Greenville Bankruptcy & Bill To Taxpayer is Real Risk

The bankrupt toll road in South Carolina shows what can happen when drivers won’t pay tolls to travel the Garden Parkway. Down in Greenville, South Carolina’s nine year old Southern Connector toll road filed for bankruptcy because traffic never materialized as projected. Not only did South Carolina’s management company leave SC taxpayers holding the bag for $8.3 million, it didn’t have the money to issue paychecks to its employees, much less make the payments on the $200 million note. When the 16 mile road opened in 2001, it was supposed to have 21,000 cars a day, but less than 7,500 were willing to pay the $2.50 toll. The company that estimated traffic for the Greenville road is the same company that is estimating demand for the toll road to no where.

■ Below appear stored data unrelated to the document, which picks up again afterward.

DFT-r2SCAN predicts that KNiRuF6 in P1 has an atomic volume of 15.5 Å3/atom. r²SCAN+rVV10 predicts that Bi2HgTe3 in P-3m1 has an atomic volume of 33.1 Å3/atom. DFT-PBE gives Ce3BeSi5 in P-62m an atomic volume of 19.3 Å3/atom. DFT-r2SCAN gives Cs4Pb4Sn5 in I4mm an atomic volume of 46.9 Å3/atom. DFT-r2SCAN predicts that CaPd2Br6 in P-31c has an atomic volume of 26.5 Å3/atom. r²SCAN+U+rVV10 predicts that SrFeScO4 in P21/m has an atomic volume of 13.6 Å3/atom. DFT-r2SCAN predicts that cubic double perovskite Cs2BiCuBr6 (treated as non-magnetic) has an atomic volume of 33.8 Å3/atom. DFT-PBE predicts that Ta10V2O7 in Cmmm has an atomic volume of 13.4 Å3/atom.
| Formula | Space group | System | Functional | Remark | Result | experiment |
|---|---|---|---|---|---|---|
| wurtzite ZnO | P6$_{3}$mc | (10-10) plane strained biaxially by -3% | HSE06 hybrid DFT | without LO-TO splitting | highest-frequency Γ mode without LO–TO splitting 559 cm^-1 | unstrained ZnO (P63mc): highest zone-centre phonon = 551.7 cm⁻¹ (single crystal, 10 K, inelastic neutron scattering) |
| HfTa$_{2}$O$_{7}$ | Pa-3 | - | r2SCAN meta-GGA | - | E$_{f}$ -3.18 eV atom⁻¹ | - |
| Rb$_{2}$TaSBr$_{5}$ | I4mm | - | rev-vdW-DF2 | - | E$_{f}$ -1.61 eV atom⁻¹ | - |
| black P | - | -2.25% [100] uniaxial strain, lateral dimensions fixed | r²SCAN+D3(BJ) | without LO-TO splitting | highest-frequency Γ mode without LO–TO splitting 498 cm^-1 | unstrained P (orthorhombic A17 black phosphorus, Cmce): highest zone-centre phonon = 467 cm⁻¹ (Raman) |
| Zr3S3Se2Te | P3m1 | - | r²SCAN+D3(BJ) | - | mean atomic volume 24.9 Å³ per atom | - |
| CaAuPdGe$_{2}$ | I-4m2 | - | r2SCAN meta-GGA | without LO-TO splitting | highest-frequency Γ mode without LO–TO splitting 237 cm^-1 | - |
| BaLuCu$_{2}$Ge$_{2}$ | P-3m1 | - | HSE06 hybrid DFT | doubtful: it includes the strain energy of another functional's geometry | E$_{f}$ -0.58 eV atom⁻¹ | - |
| Mg$_{6}$GeO$_{8}$ | Fm-3m | biaxially strained by -4.5% in the (001) plane, cell otherwise fixed | r2SCAN meta-GGA | - | E(ε) − E(0) 55.35 meV atom⁻¹; mean in-plane stress (negative in compression) -22.28 GPa | - |
| CuAgIn$_{2}$Se$_{2}$Te$_{2}$ | P1 | shear strain of +1.5% between the [010] and [100] directions | TPSSh | - | calculated E$_{g}$ (direct) 0.620 eV | - |
| V$_{3}$W | Cmcm | - | r2SCAN meta-GGA | - | resistivity ρ at 300 K 19.8 micro-ohm cm | - |
| VNi$_{5}$ | C2/m | - | HSE06 hybrid DFT | - | E$_{f}$ 0.00 eV atom⁻¹ | - |
| BaO | F-43m | - | AFQMC | - | bulk modulus B$_{0}$ 54 GPa | BaO (halite, Fm-3m): bulk modulus = 66.2 GPa (isothermal) |
| SrAg2Al | R3m | - | MACE-MPA-0 (machine-learned potential) | - | shear modulus (VRH average) 17.31 GPa; Young's modulus (Voigt–Reuss–Hill average) 44.69 GPa; C$_{11}$ 80.74 GPa; C$_{12}$ 29.29 GPa; C$_{13}$ 15.14 GPa; C$_{33}$ 51.83 GPa | - |
| CaPbHfZrO$_{6}$ | Cm | - | MS-B86bl | doubtful | electron band mass 0.53 m_0 | - |
| NiCu$_{3}$ | I4/mmm | - | PET-OMat-S (machine-learned potential) | - | mean atomic volume 11.5 Å³ per atom | - |
| Y$_{2}$HfO$_{5}$ | Cmcm | - | r²SCAN+rVV10 | doubtful: it includes the strain energy of another functional's geometry | E$_{f}$ -3.87 eV atom⁻¹ | - |
| SO$_{2}$ | P2$_{1}$2$_{1}$2$_{1}$ | at p = 8 GPa | r²SCAN+D3(BJ) | without LO-TO splitting | highest-frequency Γ mode without LO–TO splitting 1316 cm^-1 | SO2 (Aea2) at ambient pressure: highest zone-centre phonon = 1322 cm⁻¹ (infrared absorption) |
| MgGeSnS$_{3}$ | P3m1 | - | HSEsol | - | calculated band-gap energy 0.59 eV | - |
| Cs$_{2}$PtH$_{6}$ | Fm-3m | - | HSE06 hybrid DFT | - | calculated band-gap energy 4.91 eV | - |
| C15 LaRh$_{2}$ | Fd-3m | - | DFT (PBEsol) | - | electronic DOS in a window of about ±0.2 eV centered on the Fermi energy 0.501 states/eV per atom | - |
| Mn2CoZn | P4mm | - | LAK | - | net spin moment 2.21 Bohr magnetons per atom | - |
| TiVCo$_{2}$Sb$_{2}$ | P-4m2 | - | optB86b-vdW | - | net spin moment 0.17 Bohr magnetons per atom | - |
| SnSi$_{7}$ | P-4m2 | (001) plane strained biaxially by -1% | rVV10 | - | mean atomic volume 22.1 Å³ per atom | - |
| Bi$_{2}$Rh | C2/m | - | HSEsol | doubtful | electronic DOS in a window of about ±0.4 eV centered on the Fermi energy 0.456 states/eV per atom | - |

Calculated properties

Compound  Case  Method  Shortest bond from adsorbate C to surface O [Å]
benzene adsorbed on bare RuO2(110)  coverage 0.85 per nm², intact  rev-vdW-DF2  1.45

{"compound": "Mg3Zn3S2Te4", "space_group": "Cm", "system": "neutral Te-on-Zn antisite (site 2 of 3), 36-atom cell, from the pure elements", "method": "DFT (PBEsol)", "E_f [eV]": 2.55}
{"compound": "monoclinic Ge1 Ni1 P3", "space_group": "Cc", "system": "neutral Ni vacancy, pure-element reservoirs, 30-atom supercell", "method": "DFT (PBEsol)", "E_f [eV]": 2.06}
{"compound": "monoclinic As1 H2 Mn1 O5", "space_group": "C2/c", "system": "neutral H vacancy, pure-element reservoirs, 36-atom supercell", "method": "vdW-DF2", "remark": "not the ground state; doubtful: it includes the strain energy of another functional's geometry", "E_f [eV]": 1.02}
{"compound": "ordered ZrSe1.5Te0.5", "system": "neutral Se-on-Te antisite in a sheet, pure-element reservoirs, 36-atom supercell", "method": "DFT (PBEsol)", "E_f [eV]": -0.69}
{"compound": "tetragonal Ag6 Ga1 Zn1", "space_group": "P4/mmm", "system": "neutral Zn vacancy, pure-element reservoirs, 32-atom supercell", "method": "r2SCAN meta-GGA", "E_f [eV]": 0.72}
{"compound": "cubic C1 In2 Ni6", "space_group": "Fm-3m", "system": "neutral C interstitial, pure-element reservoirs, 36-atom supercell", "method": "HSE06 hybrid DFT", "remark": "doubtful: it includes the strain energy of another functional's geometry", "E_f [eV]": 0.71}
{"compound": "monoclinic ordered Sn0.4Ge0.6Se0.2Te0.8", "space_group": "Cm", "system": "neutral Te vacancy (site 3 of 4), pure-element reservoirs, 30-atom supercell", "method": "rVV10", "E_f [eV]": 2.00}
{"compound": "La3Sb2S", "space_group": "P-3m1", "system": "neutral S vacancy, 24-atom cell, from the pure elements", "method": "SCAN", "remark": "doubtful: it includes the strain energy of another functional's geometry", "E_f [eV]": 5.28}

{"compound": "spinel FeCr₂S₄", "system": "neutral interstitial sulfur, supercell size: 28 atoms", "method": "r2SCAN meta-GGA", "maximum change in position of a host atom [Å]": 1.103}
{"compound": "SeS", "space_group": "P2", "method": "DFT-LDA", "harmonic mean of the directional hole effective masses [mₑ]": 0.253}
{"compound": "corundum-type In2O3", "space_group": "R-3c", "system": "Hg substituting for In, 1 in 12", "method": "r2SCAN meta-GGA", "length of lattice vector a [Å]": 5.542, "unit-cell edge length c [Å]": 14.64, "average bond length at the dopant site (6 nearest neighbors) [Å]": 2.319, "per-atom volume change ΔV/V0 [%]": 1.199}
{"compound": "ordered AlP₀.₂₅As₀.₅Sb₀.₂₅", "space_group": "Cm", "system": "(010) face, 6.1 Å slab", "method": "GGA-PBEsol", "surface formation energy [J/m²]": 0.80}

Computed values

1. Pd6Cu2Ag [P-6m2, No. 187]: r2SCAN meta-GGA Pd–Cu nearest-neighbor distance 2.61 Å, first-neighbor distance r(Pd–Pd) 2.64 Å, first-neighbor distance r(Ag–Ag) 2.73 Å
2. CuAg8 [Immm, No. 71]: r2SCAN meta-GGA CIE 1976 lightness 96, CIELAB a* -1, color parameter b* 11, C*ab 11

We ran HSE06 on Ti on Hf's site next to interstitial Li in monoclinic HfO2 (P21/c) (remark: some electrons of Li_i(-1) may be the host's own) and found that its binding energy (positive if they attract) (Fermi level at the conduction band's bottom) is 0.66 eV.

First-principles data

With WC, we obtain for HfMn₃CuZn (R3m, No. 160) a density of electronic states g(E) within roughly 0.2 eV on either side of the Fermi level of 0.935 states/eV per atom.
With HSE06, we obtain for Nb₆Cr (C2/m, No. 12) a density of electronic states g(E) within roughly 0.2 eV on either side of the Fermi level of 0.907 states/eV per atom.
Calculations on Ti₂Nb₂C₃ (I4/mmm, No. 139) with PBEsol yield a density of electronic states g(E) within roughly 0.2 eV on either side of the Fermi level of 0.581 states/eV per atom, a G_H of 137.7 GPa, a Young's modulus (Voigt–Reuss–Hill average) of 347.5 GPa, a C11 of 513.6 GPa, a C12 of 143.9 GPa and a C13 of 118.0 GPa.
Calculations on Ti3Ru2Cu (P4/mmm) with OFR2 yield a density of electronic states g(E) within roughly 0.2 eV on either side of the Fermi level of 0.706 states/eV per atom.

DFT results

We ran PET-OMat-S (machine-learned potential) on the point defect Cu_Zn (site 3 of 4) in ordered ZnS0.5Se0.5 in #26 (1 in 16) and found that its substitution energy is 1.3 eV.

When the point defect Ga_Al in hexagonal AlCsF4 (1 in 6) is calculated with PBEsol, the substitution energy is 3.7 eV.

First-principles data

amorphous SiO2 with 4.1 OH per nm², loss peak (mostly the O-H stretch of OH bonded to Si) in the infrared difference spectrum (after less before, reacting groups only, field normal to the surface, 20 cm-1 line width) of the step O-H* + O-MoCl4* → (O)2MoCl3* + HCl (earlier: MoCl5 binds at O-H and loses Cl as HCl), 1.5 nm² cell by r2SCAN+rVV10 (remark: not checked against measurements; one small patch, and a learned potential made the glass; the product may have lower forms) => infrared intensity lost (per cell, as that of one line of the same height) 51 km/mol
β-Si3N4(0001) with 6.0 NH2 and 6.0 NH per nm², loss peak (mostly the Mo-N stretch of N bonded to Mo and Si) in the infrared difference spectrum (after less before, reacting groups only, field normal to the surface, 20 cm-1 line width) of the step N-MoF5* + NH3 → N-MoF4(NH2)* + HF (earlier: MoF6 binds at N-H and loses F as HF; one surface proton had also moved), 1.5 nm² cell by r2SCAN+rVV10 (remark: not checked against measurements; the product may have lower forms) => infrared intensity lost (per cell, as that of one line of the same height) 180 km/mol
otherwise H-passivated (110) surface of Si, loss peak (mostly the Si-H stretch of SiH bonded to three Si; the lower in wavenumber of 2 such) in the infrared difference spectrum (after less before, reacting groups only, field normal to the surface, 20 cm-1 line width) of the step SiH2Cl* → SiH* + HCl(g) (at two bonded surface atoms (Si-SiH2Cl and Si-H)), A$_{cell}$ = 1.3 nm² by r2SCAN+rVV10 (remark: not checked against measurements; this method's intensities are noisy on Si and Ge, and weak ones by twofold or more; the product may have lower forms) => infrared intensity lost (per cell, as that of one line of the same height) 4.1 km/mol
hydroxylated α-Al2O3(0001), with 15.3 bridging OH per nm², loss peak (mostly the O-H stretch of OH bonded to two Al; the lower in wavenumber of 2 such) in the infrared difference spectrum (after less before, reacting groups only, field normal to the surface, 20 cm-1 line width) of the step O-H* + HfCl4 → O-HfCl3* + HCl, 1.4 nm² cell by r2SCAN+rVV10 (remark: not checked against measurements; the product may have lower forms) => infrared intensity lost (per cell, as that of one line of the same height) 16 km/mol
Simulation summary

Within GGA-PBEsol, Al2GaGdO6 [Cm] is found to have a maximum spin magnetic moment on a single atom of 6.768 μB.

Within PBE+U, Ba2CoO6Re [I4/mmm] (with the lattice vectors of Sr2CoReO6) is found to have a maximum spin magnetic moment on a single atom of 2.751 μB.

Within DFT-LDA, CrInO3 [Pna21] (+2.4% biaxial strain parallel to (100)) is found to have a maximum spin magnetic moment on a single atom of 2.395 μB. Measurements on unstrained CrInO3 (Pnma) find an ordered moment of 2.5 μB (for Cr, 1.5 K, neutron powder diffraction).

Pb2FeNbO6 [Pmm2] (spins alternating (001) planes) was studied in r2SCAN meta-GGA, where its maximum spin magnetic moment on a single atom equals 4.066 μB. In the lab, PbFe0.5Nb0.5O3 (alloy, rhombohedral perovskite, R3) shows an ordered moment of 2.55 μB (polycrystal, for Fe, 4.2 K, neutron diffraction).

Ag2NiPd [Pmmm] (-0.8% biaxial strain parallel to (010)) was studied in GGA-PBE, where its maximum spin magnetic moment on a single atom equals 0.432 μB, its strain energy per atom equals 0.703 meV/atom and its average in-plane stress (tensile positive) equals -0.924 GPa.

Sr2HfMnO6 [P4/mmm] (at 15 GPa) was studied in GGA-PBEsol (remark: not the ground state), where its maximum spin magnetic moment on a single atom equals 2.600 μB.

Br5CoCs3 [I4/mcm] was studied in PBE+U, where its maximum spin magnetic moment on a single atom equals 2.636 μB.

Within r2SCAN meta-GGA, F6InKNi [Imma] is found to have a maximum spin magnetic moment on a single atom of 1.760 μB.

Within GGA-PBEsol, tolbachite (Cl2Cu) (+4.5% [100]/[010] shear strain) is found to have a maximum spin magnetic moment on a single atom of 0.492 μB. When Cl2Cu (C2/m) is measured, the ordered moment is 0.5 μB (for Cu, at 2 K, by neutron diffraction, on a powder).

Na3Ag3FeO4 [P63mc] was studied in PBE+U, where its maximum spin magnetic moment on a single atom equals 4.060 μB.

F3N3Ni2Ti2 [R3] (-2% biaxial strain parallel to (0001)) was studied in GGA-PBE, where its maximum spin magnetic moment on a single atom equals 1.359 μB, its strain energy per atom equals 9.722 meV/atom and its average in-plane stress (tensile positive) equals -6.608 GPa.

Cr3ReSi4 [R3] was studied in LAK (remark: doubtful), where its maximum spin magnetic moment on a single atom equals 1.851 μB.

Na2O15V6 [Cm] was studied in r2SCAN meta-GGA, where its maximum spin magnetic moment on a single atom equals 0.910 μB.

CrFe3O6 [R3] (+2% biaxial strain in the (0001) plane, other dimensions held) was studied in GGA-PBE, where its maximum spin magnetic moment on a single atom equals 3.515 μB and its average in-plane stress (tensile positive) equals 8.235 GPa.

Within GGA-PBE, As4BaNi8 [I4/m] is found to have a maximum spin magnetic moment on a single atom of 0.000 μB.

CuMn3O8Sc [P63mc] was studied in r2SCAN meta-GGA, where its maximum spin magnetic moment on a single atom equals 3.060 μB.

There are a million reasons why the toll road to no where is bad business. Start with the price tag for the twenty two mile toll road to no where. With the construction price as high as it is, tolls will cost between $2.20 and $4.40, a lot more than the SC toll road. How many Gaston County commuters do you know who can fork out nearly ten bucks a day (over $2200 a year) to drive to and from work? Like the Southern Connector, promoters are counting on the back country Garden Parkway to stimulate new development. When they say “stimulate new development,” in reality that means they are just making up the traffic numbers. Let’s face it. People in North and South Carolina will not pay tolls to ride on a road when they are already paying taxes for roads. That’s the way we grew up and that’s the way we’re going to be.